_TASK PROMPT:_
Answer these from the text on the Feres doctrine petition.
1. On what date did the 7th Circuit issue its opinion affirming the Feres doctrine?
2. According to the 7th Circuit, who alone can change the law?
3. When was the petition for rehearing filed?

_TEXT EXCERPT:_
***
Today I am asking the 7th Circuit to rehear a case en banc (all judges in circuit hear the case together) that effects the rights of all servicemembers in Illinois, Indiana, and Wisconsin.
On August 23, 2011 the 7th Circuit issued an interesting opinion reluctantly affirming the Feres doctrine. The practical effect is that the Feres doctrine if to effectively bars service members from ever collecting damages from the United States Government for personal injuries that arise out of an “activity incident to service.” It also bars families of service members from filing wrongful death or loss of consortium actions when a service member is killed or injured. The problem is incident to service was never defined so no all claims are barred! The doctrine is widely criticized by Judges and academic and the Panel seemed to join in the criticism a bit despite affirming the lower court’s decision. The 7th Circuit made it clear the law needs to be changed but stated that only the Supreme Court and Congress empowered to change it.
Attached is the petition for rehearing which was filed on October 6, 2011 with the 7th Circuit. We are giving the court an opportunity to clarify the “incident to service” test before we petition the Supreme Court. Our petition lays out a new definition of incident to service that can be evenly applied and would allow petitioner’s claim to proceed. The test applied by the Panel was not in line with Supreme Court precedent. In light of the Panel’s obvious distaste for the Feres doctrine our chances of rehearing are good.
***
_RECORDED DATA:_

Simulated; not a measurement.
{"formula": "In2Cr3O8", "space_group": "C2/m", "property": "phonon spectrum", "method": {"name": "harmonic phonons by finite displacements in r²SCAN+U", "program": "Our DFT code for the forces and phonopy 4.13 for the interpolation, with our own scripts for the force constants and sums", "known_error": "In our tests of r²SCAN, 11 of 136 crystals with a measured structure had an imaginary mode, and in 7 crystals whose lowest mode was at 20i to 73i cm⁻¹, VASP's lay within 9 cm⁻¹ of it."}, "notes": ["The force constants are from frozen waves at 6 distinct wavevectors, on a superlattice that is at least 9 Å across.", "The electrons are smeared by 0.15 eV, which weakens any anomaly that comes from the Fermi surface.", "The zone's boundary is listed only where a wave doubles the cell.", "r²SCAN can invent an imaginary mode in a magnetic metal: in our test it gave a stable ferromagnet (hcp Co) a large one, in two programs.", "The k-points can move a metal's low modes far: in our tests a denser mesh raised one by half in one metal, and made a large imaginary one real in another.", "The dispersion's lines are in the reciprocal axes of the conventional cell, and run from Γ up to the wave that doubles the primitive cell. A point with * is interpolated, which is least sure for the lowest branches, and can make a real mode imaginary. On a superlattice under 10 Å across, a low mode with * can be off by half or more, as one was in our test of HfVGe.", "A negative frequency is an imaginary one.", "Wavevectors q are in the reciprocal axes of the conventional cell.", "The remaining notes are on the crystal's structure and ground state.", "r²SCAN+U can choose the wrong magnetic order, or give one to a crystal that really has none."], "caution": "Some of these results are doubtful; see the notes after them.", "structure": {"cell": {"a": 10.595, "b": 5.896, "c": 4.946, "beta": 110.06}, "sites": [["In", "4i", 0.2767, 0, 0.8383], ["Cr", "2a", 0, 0, 0], ["Cr", "4h", 0, 0.2578, 0.5], ["O", "4i", 0.1049, 0, 0.4177], ["O", "4i", 0.3988, 0, 0.5769], ["O", "8j", 0.1164, 0.2244, 0.9008]], "relaxed_in": "r²SCAN+U (U = 1 eV on Cr)", "starting_structure": "a calculated one from the Alexandria database"}, "values": {"has_imaginary_modes": true, "most_imaginary_frequency_cm-1": -265, "most_imaginary_at": "q = (1, 0, 0)", "highest_frequency_cm-1": 704, "optical_frequencies_at_gamma_cm-1": [142, 154, 155, 159, 170, 194, 231, 250, 271, 275, 275, 281, 345, 349, 368, 382, 394, 421, 422, 433, 438, 439, 457, 463, 473, 475, 489, 523, 534, 547, 553, 575, 605, 621, 627, 680], "frequencies_at_zone_boundary_cm-1": {"q = (1, 0, 0)": [-265, 75, 81, 115, 130, 149, 166, 181, 182, 224, 225, 255, 264, 271, 275, 327, 377, 388, 390, 396, 397, 419, 425, 434, 446, 465, 473, 477, 489, 492, 523, 526, 534, 568, 600, 609, 611, 637, 704], "q = (1, 0, 1/2)": [-53, 97, 115, 131, 151, 151, 153, 175, 197, 224, 245, 250, 267, 288, 302, 314, 333, 371, 401, 402, 407, 413, 424, 428, 434, 478, 479, 479, 499, 499, 510, 526, 540, 566, 584, 611, 615, 653, 677], "q = (1/2, 1/2, 0)": [62, 94, 116, 123, 138, 147, 162, 174, 212, 238, 244, 257, 264, 267, 288, 332, 344, 351, 399, 402, 405, 408, 422, 436, 446, 452, 462, 485, 490, 502, 503, 539, 540, 575, 578, 584, 624, 644, 669], "q = (1/2, 1/2, 1/2)": [69, 113, 135, 143, 144, 163, 163, 193, 208, 230, 252, 259, 277, 316, 319, 331, 333, 361, 371, 377, 403, 422, 426, 432, 456, 463, 472, 488, 495, 507, 515, 527, 534, 555, 572, 585, 635, 657, 657], "q = (0, 0, 1/2)": [98, 103, 121, 139, 139, 142, 184, 190, 192, 233, 246, 252, 287, 306, 317, 340, 343, 345, 393, 406, 407, 408, 431, 434, 452, 479, 481, 486, 490, 510, 513, 527, 531, 541, 561, 594, 633, 658, 668]}, "dispersion_cm-1": {"(ζ, 0, 0)": {"ζ = 0": [0, 0, 0, 142, 154, 155, 159, 170, 194, 231, 250, 271, 275, 275, 281, 345, 349, 368, 382, 394, 421, 422, 433, 438, 439, 457, 463, 473, 475, 489, 523, 533, 547, 553, 575, 605, 621, 627, 680], "ζ = 1/2*": [-140, 46, 51, 119, 140, 150, 159, 172, 181, 224, 230, 254, 264, 275, 287, 331, 368, 377, 387, 393, 412, 418, 427, 430, 445, 467, 468, 469, 488, 492, 520, 541, 542, 559, 579, 607, 612, 639, 691], "ζ = 1": [-265, 75, 81, 115, 130, 149, 166, 181, 182, 224, 225, 255, 264, 271, 275, 327, 377, 388, 390, 396, 397, 419, 425, 434, 446, 465, 473, 477, 489, 492, 523, 526, 534, 568, 600, 609, 611, 637, 704]}, "(0, ζ, 0)": {"ζ = 0": [0, 0, 0, 142, 154, 155, 159, 170, 194, 231, 250, 271, 275, 275, 281, 345, 349, 368, 382, 394, 421, 422, 433, 438, 439, 457, 463, 473, 475, 489, 523, 533, 547, 553, 575, 605, 621, 627, 680], "ζ = 1/2*": [-82, 84, 121, 129, 129, 146, 162, 177, 227, 228, 253, 260, 265, 269, 296, 327, 339, 371, 389, 399, 405, 407, 420, 440, 443, 462, 462, 486, 497, 497, 500, 521, 537, 572, 578, 605, 614, 653, 664], "ζ = 1": [-265, 75, 81, 115, 130, 149, 166, 181, 182, 224, 225, 255, 264, 271, 275, 327, 377, 388, 390, 396, 397, 419, 425, 434, 446, 465, 473, 477, 489, 492, 523, 526, 534, 568, 600, 609, 611, 637, 704]}, "(0, 0, ζ)": {"ζ = 0": [0, 0, 0, 142, 154, 155, 159, 170, 194, 231, 250, 271, 275, 275, 281, 345, 349, 368, 382, 394, 421, 422, 433, 438, 439, 457, 463, 473, 475, 489, 523, 533, 547, 553, 575, 605, 621, 627, 680], "ζ = 1/4*": [64, 64, 103, 135, 148, 148, 173, 194, 208, 211, 241, 256, 278, 298, 304, 343, 347, 356, 387, 391, 409, 414, 436, 440, 453, 463, 466, 475, 488, 499, 512, 530, 549, 552, 569, 599, 619, 640, 680], "ζ = 1/2": [98, 103, 121, 139, 139, 142, 184, 190, 192, 233, 246, 252, 287, 306, 317, 340, 343, 345, 393, 406, 407, 408, 431, 434, 452, 479, 481, 486, 490, 510, 513, 527, 531, 541, 561, 594, 633, 658, 668]}}, "density_of_states": {"bin_width_cm-1": 40, "percent_of_modes": [0, 2, 4, 8, 6, 5, 7, 5, 6, 7, 10, 8, 10, 7, 5, 5, 4, 1], "percent_imaginary": 0.8}, "mean_frequency_cm-1": null, "zero_point_energy_meV_per_atom": null, "vibrational_entropy_J_per_K_mol_atoms": null, "isochoric_heat_capacity_J_per_K_mol_atoms": null}, "ground_state": {"method": "r²SCAN+U", "program": "our DFT code", "energy_above_hull_meV_per_atom": 25, "magnetic_order": "antiferromagnetic", "kind_of_order_is_decided_in_this_method": false}, "notes_on_the_results": {"notes": ["The imaginary modes weren't calculated again with more k-points, although too few can make one where the bands are steep.", "There are imaginary modes at 2 of the 6 wavevectors that were calculated. The lowest calculated mode is 265i cm⁻¹ at the zone-boundary point q = (1, 0, 0). It has 87% of its kinetic energy on O, and moves the atoms mostly along a. O moves furthest. So the crystal, as calculated, would distort at 0 K.", "The sums over the modes don't count as values, since they need every mode to be real. With every imaginary mode, which is 0.8% of all, taken as a real one of the same size, the sums over the zone give a mean frequency of 371 cm⁻¹, a zero-point energy of 68.9 meV per atom, and at 298 K an entropy of 17.4 and a heat capacity of 18.8 J/(K·mol of atoms).", "It's calculated as a metal, without LO–TO splitting, so if the real crystal has a gap, the top of each band of modes may be too low.", "The forces are those of its calculated antiferromagnetic order at 0 K.", "The remaining notes are on the crystal's structure and ground state.", "The magnetic order is undecided, since the lowest states are too close to rank with confidence.", "The crystal comes out as a metal with its U, which suits insulators: a U favours moments, and an order of charges or orbitals that would open a gap can be missed."]}, "run_times": {"this_property": ["Our DFT code, r²SCAN+U single point, 106 runs (spin-polarised): from 27 s (26 atoms, 192 k-points) to 3.9 min (52 atoms, 96 k-points) on 16 vCPUs, summing to 3.0 h.", "phonopy, phonon spectrum and thermal properties from given force constants (13 atoms): 3 s on 4 vCPUs (Intel Xeon).", "phonopy, phonon density of states from given force constants (13 atoms): 2 s on 4 vCPUs (Intel Xeon).", "phonopy, phonon dispersion from given force constants (13 atoms): 1 s on 4 vCPUs (Intel Xeon).", "Together these used 48 vCPU-hours."]}}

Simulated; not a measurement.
{"step": "CoO(CH2CHCH2)* → CoO* + CH2CHCH2*", "face": "Co(0001)", "about": "Part of a network of reactions for the thermal atomic layer deposition of Co on itself. The slab was cut from the crystal at rev-vdW-DF2's lattice (a = 2.478, c = 4.003 Å), and is 6.0 Å thick, with its lowest 50% of atoms held. It's a magnet in rev-vdW-DF2, with up to 1.7 μB on an atom, and the learned potentials that proposed its structures take no spin. In rev-vdW-DF2's tests of this slab with Cl, CO and an adatom, a finer k-mesh than the energies' moved an energy of adsorption by up to 0.02 eV (1.2%), a wider cell (where the site was the same) by 0.01 eV (0.7%), and more held layers by 0.02 eV (0.9%), where the percentages are of those energies' mean size. r²SCAN+rVV10 makes the clean slab a stronger magnet than rev-vdW-DF2 does (1.80 μB an atom against 1.67), and can stand apart on it: counted from CH₄ and H₂, it puts a C atom 0.67 eV higher, against at most 0.13 on the pure metals without spin.", "method": "Plane-wave PAW DFT in our DFT code. rev-vdW-DF2 made the structures and vibrations, from starts that learned potentials proposed, and r²SCAN+rVV10, optB88-vdW and RPBE are single points on those structures. optB88-vdW is close kin to rev-vdW-DF2, so their agreement shows little, and RPBE has no dispersion, so it binds large fragments too weakly. A star marks what is adsorbed. Each fragment is alone in its cell on a clean face, where a film that grows is crowded and rough. Energies are electronic, with no zero-point energy unless they say so. The slab is Co64, with its lowest 32 atoms held, in a cell of 0.85 nm² by 22.5 Å, with a dipole correction. Its k-mesh is 2×2 shifted for structures and 3×3 shifted for energies, which are extrapolated from a Gaussian smearing of 0.2 eV. Each energy had a search for lower electronic states. rev-vdW-DF2's also tested for a magnet, and the other methods have spin only where it found one. Reactants and products are each at their lowest found, and apart, from runs that aren't among those timed here. Atoms count as bonded within 1.22 times the sum of their covalent radii plus 0.1 Å, and hollows of different stacking aren't told apart.", "search": "The learned potential PET-MAD began 32 scans, and refined the lowest, which it also tried at 24 other places. Another learned potential climbed from 32 copies of the lowest tops. DFT tried 3 of the lowest paths, and a lower one may exist. Moves between sites and conformers are taken to be faster than the step. One calculator jumped between all these structures, which is the likely cause of any warning on its trajectory's energy.", "known_errors": ["Against 15 barriers of small molecules on Ru, Rh, Ir and NiAl, derived from measurements (three are those of functionals that match molecular beams, one of them RPBE), the mean absolute error was 0.41 eV (46% of the mean size) in rev-vdW-DF2, 0.50 (55%) in r²SCAN+rVV10, 0.35 (39%) in optB88-vdW and 0.16 (18%) in RPBE. On average rev-vdW-DF2 put the 7 from the gas 0.56 eV (77%) too low, the 5 splittings on the surface 0.29 eV (31%) too low and the 3 recombinations 0.28 eV (22%) too high. In rev-vdW-DF2, 29 differences between them of over 0.2 eV (0.87 on average) were 58% off, and 86% had the right sign. So rev-vdW-DF2 missed our pass mark (0.2 eV and 25%, with differences under 50% off and 85% right in sign). RPBE met it. Trends between faces are barely tested. No measured case had a halogen, a precursor or a large ligand, or was on Mo or a silicide.", "In all 26 whole reactions that were checked against tabulated enthalpies (of metal halides, carbonyls and RuO₄), all four methods put the way from the gaseous precursor to the film too far uphill, by a mean 1.6 to 1.9 eV a molecule (47% to 57% of the mean size). Their spread doesn't show this error, and how it's shared among the steps is unknown.", "A random 162 steps were searched again on PET-MAD alone, about three times as hard and from another seed. In rev-vdW-DF2 its top was over 0.1 eV lower (about 14% of a typical barrier) in 24, and that much higher in 11. Only 10 of the lower ones were converged saddles that lead to the products, and those were at most 0.5 eV lower.", "As a test of the program alone, VASP made r²SCAN+rVV10 single points on the same structures for 83 steps of smaller fragments without spin. Its barriers differed from our DFT code's by a mean 0.003 eV (0.5% of their mean size), and by at most 0.01."], "outcome": "The top is a saddle that was converged on DFT's forces, with a negative curvature along its mode. DFT relaxations from its two sides gave the structures before and after it.", "top_above_the_reactants_eV": {"rev-vdW-DF2": 0.76, "r²SCAN+rVV10": 0.93, "optB88-vdW": 0.79, "RPBE": 0.97, "range": "0.21 eV, 24% of their mean size (0.17 eV without RPBE)"}, "reaction_energy_eV": {"rev-vdW-DF2": 0.27, "r²SCAN+rVV10": -0.01, "optB88-vdW": 0.33, "RPBE": 0.41, "range": "0.42 eV, 165% of their mean size (0.34 eV without RPBE)", "signs": "too near zero to tell"}, "rates": {"about": "By transition-state theory, at kT/h over the highest in free energy of the top and the two sides, with no tunnelling, diffusion or count of equivalent paths. Where two fragments meet, a constant is per site, and is to be multiplied by both coverages. The adsorbate's atoms vibrate harmonically on a rigid slab, with imaginary modes and those under 50 cm⁻¹ raised to that, which understates the entropy of what is loosely bound.", "°C": [200, 300, 400], "forward": {"rev-vdW-DF2_zero_point_change_to_the_top_eV": -0.08, "rev-vdW-DF2_prefactor_over_the_top_at_300_°C_per_s": "6.0e+12", "log10_rate_constant_per_s": {"rev-vdW-DF2": [5.5, 6.8, 7.7], "r²SCAN+rVV10": [3.6, 5.3, 6.4], "optB88-vdW": [5.2, 6.5, 7.5], "RPBE": [3.3, 5.0, 6.2], "range": [2.2, 1.8, 1.5], "range_without_RPBE": [1.9, 1.5, 1.3]}}, "backward": {"rev-vdW-DF2_zero_point_change_to_the_top_eV": -0.04, "rev-vdW-DF2_prefactor_over_the_top_at_300_°C_per_s": "6.0e+12", "log10_rate_constant_per_s": {"rev-vdW-DF2": [8.0, 8.9, 9.5], "r²SCAN+rVV10": [3.2, 4.9, 6.1], "optB88-vdW": [8.3, 9.2, 9.7], "RPBE": [7.3, 8.3, 9.0], "range": [5.1, 4.3, 3.6], "range_without_RPBE": [5.1, 4.3, 3.6]}}}, "in_rev-vdW-DF2": {"apart": {"CoO(CH2CHCH2)*": "Co to 3 Co; C to 3 Co; O to 3 Co", "CoO*": "Co to 3 Co; O to 3 Co", "CH2CHCH2*": "C to 3 Co (×2); C to 1 Co"}, "along_the_path": {"before": {"eV_against_the_top_on_the_structures_mesh": -0.43, "parting_Co1–C7_Å": 2.0, "bonded": "Co to 3 Co; C to 2 Co (×2); C to 1 Co; O to 3 Co"}, "top": {"eV_against_the_top_on_the_structures_mesh": 0.0, "parting_Co1–C7_Å": 2.92, "bonded": "Co to 3 Co; C to 3 Co; C to 1 Co (×2); O to 3 Co"}, "after": {"eV_against_the_top_on_the_structures_mesh": -0.24, "parting_Co1–C7_Å": 3.67, "bonded": "Co to 4 Co; C to 3 Co (×2); C to 1 Co; O to 3 Co"}}, "at_the_top": {"bonds_to_the_slab_Å": {"Co1–Co(s)": [2.23, 2.25, 2.49], "C2–Co(s)": [2.13, 2.2, 2.31], "C5–Co(s)": [2.0], "C7–Co(s)": [2.05], "O10–Co(s)": [1.93, 1.97, 2.04]}, "own_bonds_Å": {"C2–C5": 1.45, "C5–C7": 1.47, "Co1–O10": 1.9}, "bader_charge_e": -1.17, "bader_charges_e": {"Co1": 0.4, "C2": -0.29, "C5": -0.11, "C7": -0.23, "O10": -1.01}, "work_function_eV": {"clean": 5.21, "with_it": 4.22}, "d_band_centre_of_the_bonded_atoms_when_clean_eV": -1.39, "moment_of_the_cell_μB": {"clean": 106.89, "with_it": 107.48}, "largest_move_of_a_slab_atom_Å": 0.15, "wavenumbers_cm-1": "158i 90 118 137 185 216 278 308 319 361 366 414 429 528 710 773 909 925 966 1016 1103 1126 1296 1320 1346 2474 2595 2895 2917 3021", "structure_Å": "Co1 0.00 0.00 1.73; C2 2.35 3.31 1.72; H3 3.20 3.87 2.17; H4 2.49 2.20 1.90; C5 1.03 3.80 2.03; H6 0.93 4.75 2.58; C7 -0.14 2.91 1.94; H8 -1.07 3.38 2.30; H9 -0.03 1.96 2.55; O10 1.12 -1.49 1.36; Co(s) -1.36 -0.21 -0.03; Co(s) 1.33 -0.17 -0.08; Co(s) -0.06 1.92 0.15; Co(s) 2.51 1.93 0.01; Co(s) 1.24 4.07 0.06; Co(s) 3.71 4.10 0.02; Co(s) -0.06 -2.35 0.10; Co(s) 2.48 -2.36 0.11"}}, "run_times": ["a search for a fragment's poses with the learned potential PET-MAD (74 atoms): 637 s on 16 vCPUs (Intel Xeon).", "a search for a step's saddles with the learned potential PET-MAD (74 atoms): 1,370 s on 16 vCPUs (AMD EPYC).", "rev-vdW-DF2 search for a saddle and its ends in our DFT code, with the learned potential PET-MAD choosing the steps, 2 runs (74 atoms): 947 to 1,490 s each on 16 vCPUs (AMD EPYC, Intel Xeon).", "rev-vdW-DF2 relaxation of a slab in our DFT code (64 atoms): 82 s on 16 vCPUs (Intel Xeon).", "rev-vdW-DF2 single point on a slab in our DFT code, with a search for lower electronic states, 3 runs (64 to 74 atoms): 138 to 294 s each on 16 vCPUs (Intel Xeon).", "r²SCAN+rVV10 single point on a slab in our DFT code, with a search for lower electronic states, 2 runs (64 to 74 atoms): 241 to 498 s each on 16 vCPUs (AMD EPYC).", "optB88-vdW single point on a slab in our DFT code, with a search for lower electronic states, 2 runs (64 to 74 atoms): 204 to 277 s each on 16 vCPUs (AMD EPYC, Intel Xeon).", "RPBE single point on a slab in our DFT code, with a search for lower electronic states, 2 runs (64 to 74 atoms): 124 to 260 s each on 16 vCPUs (AMD EPYC, Intel Xeon).", "searches for saddles and their ends with a learned potential, and not DFT (74 atoms): 17 s on one shared H100.", "rev-vdW-DF2 force constants of an adsorbate by finite differences in our DFT code, 2 runs (74 atoms): 745 to 1,868 s each on 16 vCPUs (AMD EPYC, Intel Xeon)."]}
***
_RESULT OF THIS EXERCISE:_
1. August 23, 2011
2. The Supreme Court and Congress
3. October 6, 2011